As the Trump administration reportedly considers further cuts to U.S. refugee admissions, the leader of the U.S. bishops’ migration committee has stated his opposition to any such plan.
Any “further reductions in the number of refugees” accepted into the U.S. “would be wholly counter to our values as a nation of immigrants,” Bishop Joe Vasquez of Austin, chair of the U.S. Conference of Catholic Bishops’ Committee on Migration said on Friday, in a joint statement with conference president Cardinal Daniel DiNardo
The bishops were responding to reports by the New York Times that the White House is considering further reductions to U.S. refugee admissions from the current cap of 30,000, which is already the lowest cap on record for the U.S. refugee resettlement program.

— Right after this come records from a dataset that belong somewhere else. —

Relaxed structures from a DFT study of these cases:
- (benzene)(1,3-cyclohexadiene)ruthenium adsorbed on a full inhibitor layer of acetic acid (bound by AcOH → C2H3O2* + ½ H2; 5.6 per nm²) on bare TiN(100)
- the reaction [C2H3O2]* + Ru(C6H6)(chd) → [C2H3O2]Ru(C6H6)* + chd (Ru(C6H6)(chd) = (benzene)(1,3-cyclohexadiene)ruthenium) at a full inhibitor layer of acetic acid (bound by AcOH → C2H3O2* + ½ H2; 5.6 per nm²) on bare TiN(100)
- the reaction Ru(C6H6)(chd) → Ru(chd)* + C6H6* (Ru(C6H6)(chd) = (benzene)(1,3-cyclohexadiene)ruthenium) at a full inhibitor layer of acetic acid (bound by AcOH → C2H3O2* + ½ H2; 5.6 per nm²) on bare TiN(100)
- (benzene)(1,3-cyclohexadiene)ruthenium adsorbed on a full inhibitor layer of acetic acid (bound by AcOH → C2H3O2* + ½ H2; 5.6 per nm²), less one molecule per cell, on bare TiN(100)
- the reaction Ru(C6H6)(chd) → Ru(chd)* + C6H6* (Ru(C6H6)(chd) = (benzene)(1,3-cyclohexadiene)ruthenium) at a full inhibitor layer of acetic acid (bound by AcOH → C2H3O2* + ½ H2; 5.6 per nm²), less one molecule per cell, on bare TiN(100)
- the reaction [C2H3O2]* + Ru(C6H6)(chd) → [C2H3O2]Ru(C6H6)* + chd (Ru(C6H6)(chd) = (benzene)(1,3-cyclohexadiene)ruthenium) at a full inhibitor layer of acetic acid (bound by AcOH → C2H3O2* + ½ H2; 5.6 per nm²), less one molecule per cell, on bare TiN(100)

They can include metastable forms and reference structures, such as a clean host or a free molecule. Learned potentials proposed many of the starting structures, and made any amorphous part.

A slab (C30H41N80O18RuTi80), relaxed in r2SCAN+rVV10 with the first 80 atoms held:
250
Lattice="13.3585 0 0 0 13.3585 0 0 0 27.5" pbc="T T F"
N 0 0 6
N 6.679 0 6
Ti 4.676 0.668 6
Ti 11.355 0.668 6
N 2.672 1.336 6
N 9.351 1.336 6
Ti 0.668 2.004 6
Ti 7.347 2.004 6
N 5.343 2.672 6
N 12.023 2.672 6
Ti 3.34 3.34 6
Ti 10.019 3.34 6
N 1.336 4.008 6
N 8.015 4.008 6
Ti 6.011 4.676 6
Ti 12.691 4.676 6
N 4.008 5.343 6
N 10.687 5.343 6
Ti 2.004 6.011 6
Ti 8.683 6.011 6
N 0 6.679 6
N 6.679 6.679 6
Ti 4.676 7.347 6
Ti 11.355 7.347 6
N 2.672 8.015 6
N 9.351 8.015 6
Ti 0.668 8.683 6
Ti 7.347 8.683 6
N 5.343 9.351 6
N 12.023 9.351 6
Ti 3.34 10.019 6
Ti 10.019 10.019 6
N 1.336 10.687 6
N 8.015 10.687 6
Ti 6.011 11.355 6
Ti 12.691 11.355 6
N 4.008 12.023 6
N 10.687 12.023 6
Ti 2.004 12.691 6
Ti 8.683 12.691 6
Ti 0 0 8.112
Ti 6.679 0 8.112
N 4.676 0.668 8.112
N 11.355 0.668 8.112
Ti 2.672 1.336 8.112
Ti 9.351 1.336 8.112
N 0.668 2.004 8.112
N 7.347 2.004 8.112
Ti 5.343 2.672 8.112
Ti 12.023 2.672 8.112
N 3.34 3.34 8.112
N 10.019 3.34 8.112
Ti 1.336 4.008 8.112
Ti 8.015 4.008 8.112
N 6.011 4.676 8.112
N 12.691 4.676 8.112
Ti 4.008 5.343 8.112
Ti 10.687 5.343 8.112
N 2.004 6.011 8.112
N 8.683 6.011 8.112
Ti 0 6.679 8.112
Ti 6.679 6.679 8.112
N 4.676 7.347 8.112
N 11.355 7.347 8.112
Ti 2.672 8.015 8.112
Ti 9.351 8.015 8.112
N 0.668 8.683 8.112
N 7.347 8.683 8.112
Ti 5.343 9.351 8.112
Ti 12.023 9.351 8.112
N 3.34 10.019 8.112
N 10.019 10.019 8.112
Ti 1.336 10.687 8.112
Ti 8.015 10.687 8.112
N 6.011 11.355 8.112
N 12.691 11.355 8.112
Ti 4.008 12.023 8.112
Ti 10.687 12.023 8.112
N 2.004 12.691 8.112
N 8.683 12.691 8.112
N 0.009 0.001 10.241
Ti 4.679 0.672 10.221
Ti 11.364 0.655 10.231
Ti 0.668 2.014 10.228
Ti 7.348 1.997 10.22
N 5.346 2.673 10.245
Ti 3.343 3.347 10.222
Ti 10.02 3.344 10.243
N 8.015 4.003 10.25
Ti 6.011 4.679 10.208
Ti 12.694 4.686 10.244
Ti 1.999 6.011 10.229
Ti 8.681 6.007 10.223
N 6.673 6.681 10.249
Ti 11.359 7.34 10.227
Ti 4.663 7.358 10.224
Ti 0.669 8.683 10.23
Ti 7.341 8.678 10.222
N 12.021 9.348 10.249
Ti 3.342 10.024 10.236
Ti 10.009 10.007 10.214
N 1.341 10.69 10.249
Ti 6.007 11.356 10.217
Ti 12.692 11.352 10.212
Ti 2.017 12.7 10.216
Ti 8.675 12.681 10.232
N 2.675 1.345 10.25
N 9.359 1.328 10.273
N 12.022 2.67 10.275
N 1.335 4.01 10.261
N 10.686 5.343 10.255
N 4.006 5.35 10.251
N 0.002 6.681 10.262
N 2.667 8.02 10.259
N 9.349 8.008 10.254
N 5.341 9.354 10.256
N 8.01 10.682 10.251
N 4.01 12.026 10.255
N 10.682 12.016 10.252
N 6.68 13.357 10.254
N 6.004 4.681 12.233
N 6.01 11.356 12.248
N 12.689 11.353 12.236
N 4.672 0.705 12.284
N 11.379 0.651 12.325
Ti 9.344 1.31 12.32
N 0.656 1.992 12.307
N 7.368 1.974 12.309
Ti 5.353 2.676 12.341
Ti 12.022 2.682 12.327
N 10.003 3.341 12.337
N 3.369 3.361 12.293
Ti 8.001 4.004 12.344
N 2.017 5.994 12.295
N 8.648 5.997 12.294
N 4.656 7.38 12.287
N 11.374 7.361 12.297
N 7.352 8.649 12.286
N 0.655 8.717 12.304
Ti 12.023 9.357 12.337
N 9.99 10.002 12.288
Ti 1.341 10.697 12.341
Ti 10.667 11.985 12.342
N 2.032 12.717 12.298
Ti 0.056 13.341 12.308
Ti 2.678 1.367 12.359
Ti 1.342 4 12.376
N 12.689 4.671 12.38
Ti 4.013 5.35 12.354
Ti 10.676 5.363 12.358
Ti 0.007 6.682 12.38
Ti 6.668 6.675 12.353
Ti 2.657 8.034 12.376
Ti 9.341 7.998 12.36
Ti 5.337 9.361 12.368
N 3.341 10.031 12.368
Ti 8.008 10.673 12.358
Ti 4.009 12.046 12.367
N 8.673 12.673 12.361
Ti 6.68 13.35 12.366
H 11.348 3.513 14.347
O 2.587 1.687 14.405
O 5.622 2.843 14.387
O 1.581 3.701 14.405
O 7.612 3.891 14.376
O 4.309 5.562 14.382
O 10.478 5.672 14.382
O 6.315 6.577 14.382
O 0.319 6.864 14.395
O 9.452 7.673 14.405
O 2.329 7.874 14.403
O 5.697 9.508 14.393
O 11.774 9.652 14.402
O 7.728 10.475 14.38
O 1.184 11.074 14.381
O 10.864 11.696 14.385
O 4.311 12.279 14.39
O 0.079 13.028 14.376
O 6.342 13.244 14.392
Ru 11.262 0.599 14.493
H 9.089 2.478 14.671
C 5.252 6.188 14.945
C 2.192 2.747 14.969
C 11.296 2.66 15.025
C 6.626 3.349 14.958
C 9.923 6.644 14.968
C 1.316 7.383 14.976
C 6.733 9.951 14.961
C 11.188 10.599 14.969
C 0.703 12.069 14.964
C 5.285 12.845 14.964
C 9.974 2.084 15.151
H 13.089 3.263 16.016
H 9.031 0.354 16.117
C 9.924 0.971 16.05
C 12.086 2.933 16.287
C 2.522 2.918 16.425
C 5.073 6.537 16.395
H 4.598 7.522 16.413
C 10.805 10.434 16.411
C 0.918 12.183 16.442
C 5.169 13.099 16.438
C 6.696 3.263 16.457
H 3.501 3.404 16.456
C 9.84 6.549 16.466
C 1.283 7.395 16.478
H 10.426 9.422 16.546
C 6.814 9.838 16.457
C 11.174 0.628 16.643
H 4.727 0.735 16.554
H 1.688 12.945 16.592
H 7.245 2.35 16.707
H 9.509 5.548 16.742
H 7.382 8.931 16.684
H 10.049 11.163 16.692
H 11.618 3.779 16.808
H 1.414 6.369 16.831
H 0.304 7.737 16.814
H 1.269 11.237 16.846
H 2.597 1.956 16.929
H 5.703 3.187 16.896
H 1.801 3.565 16.92
H 7.244 4.111 16.866
H 4.413 5.828 16.891
H 6.034 6.608 16.902
H 10.843 6.688 16.877
H 9.169 7.302 16.875
H 2.071 8.025 16.882
H 5.823 9.752 16.898
H 7.35 10.69 16.872
H 4.51 12.37 16.908
H 0.014 12.52 16.943
H 6.147 13.107 16.917
H 11.688 10.551 17.044
H 13.135 1.274 17.195
C 12.121 1.684 17.173
H 11.212 13.029 17.159
H 11.872 1.928 18.215
H 8.767 1.617 18.701
H 9.382 12.59 18.683
C 8.403 12.889 19.04
C 8.058 0.877 19.055
C 6.805 1.267 19.514
H 6.535 2.317 19.526
H 7.768 10.883 19.477
C 7.497 11.932 19.485
C 6.241 12.323 19.939
C 5.896 0.311 19.954
H 4.918 0.615 20.308
H 5.533 11.577 20.281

Some of the reported considerations range from accepting zero refugees altogether, unless in case of emergency, to reducing the admissions cap to a range of 10-15,000. In July, POLITICO also reported that administration security officials had suggested in a meeting of lowering the cap on refugee admissions to 10-15,000, or even zero.
The administration’s previous ceiling for refugee admissions for FY 2018 was 45,000; in FY 2017, the Obama administration set the ceiling at 110,000 but the Trump administration instituted a freeze of the resettlement program, and ultimately admitted 53,716 refugees.
The current cap on refugee acceptance for the 2019 fiscal year is 30,000; as of August 31, the U.S. had accepted 28,062 refugees for FY 2019, according to State Department data.
“America welcomes refugees; that is who we are, that is what we do. Such reductions would undermine America’s leadership role as a global champion and protector of religious freedom and human rights,” Vasquez and DiNardo said.
They cited the Catholic Church’s history of helping resettle refuges in the U.S., “beginning with European refugees in the aftermath of World War I.”
“The 3.4 million refugees that America has welcomed since 1975 have paid billions of dollars in taxes, founded companies, earned citizenship, and bought homes at notably high rates,” the statement added.
“As the Catholic Church prepares to celebrate the World Day of Migrants and Refugees on September 29th, we are reminded of Pope Francis urging us all to work for a ‘globalization of solidarity’ with refugees, not a globalization of ‘indifference’,” they said.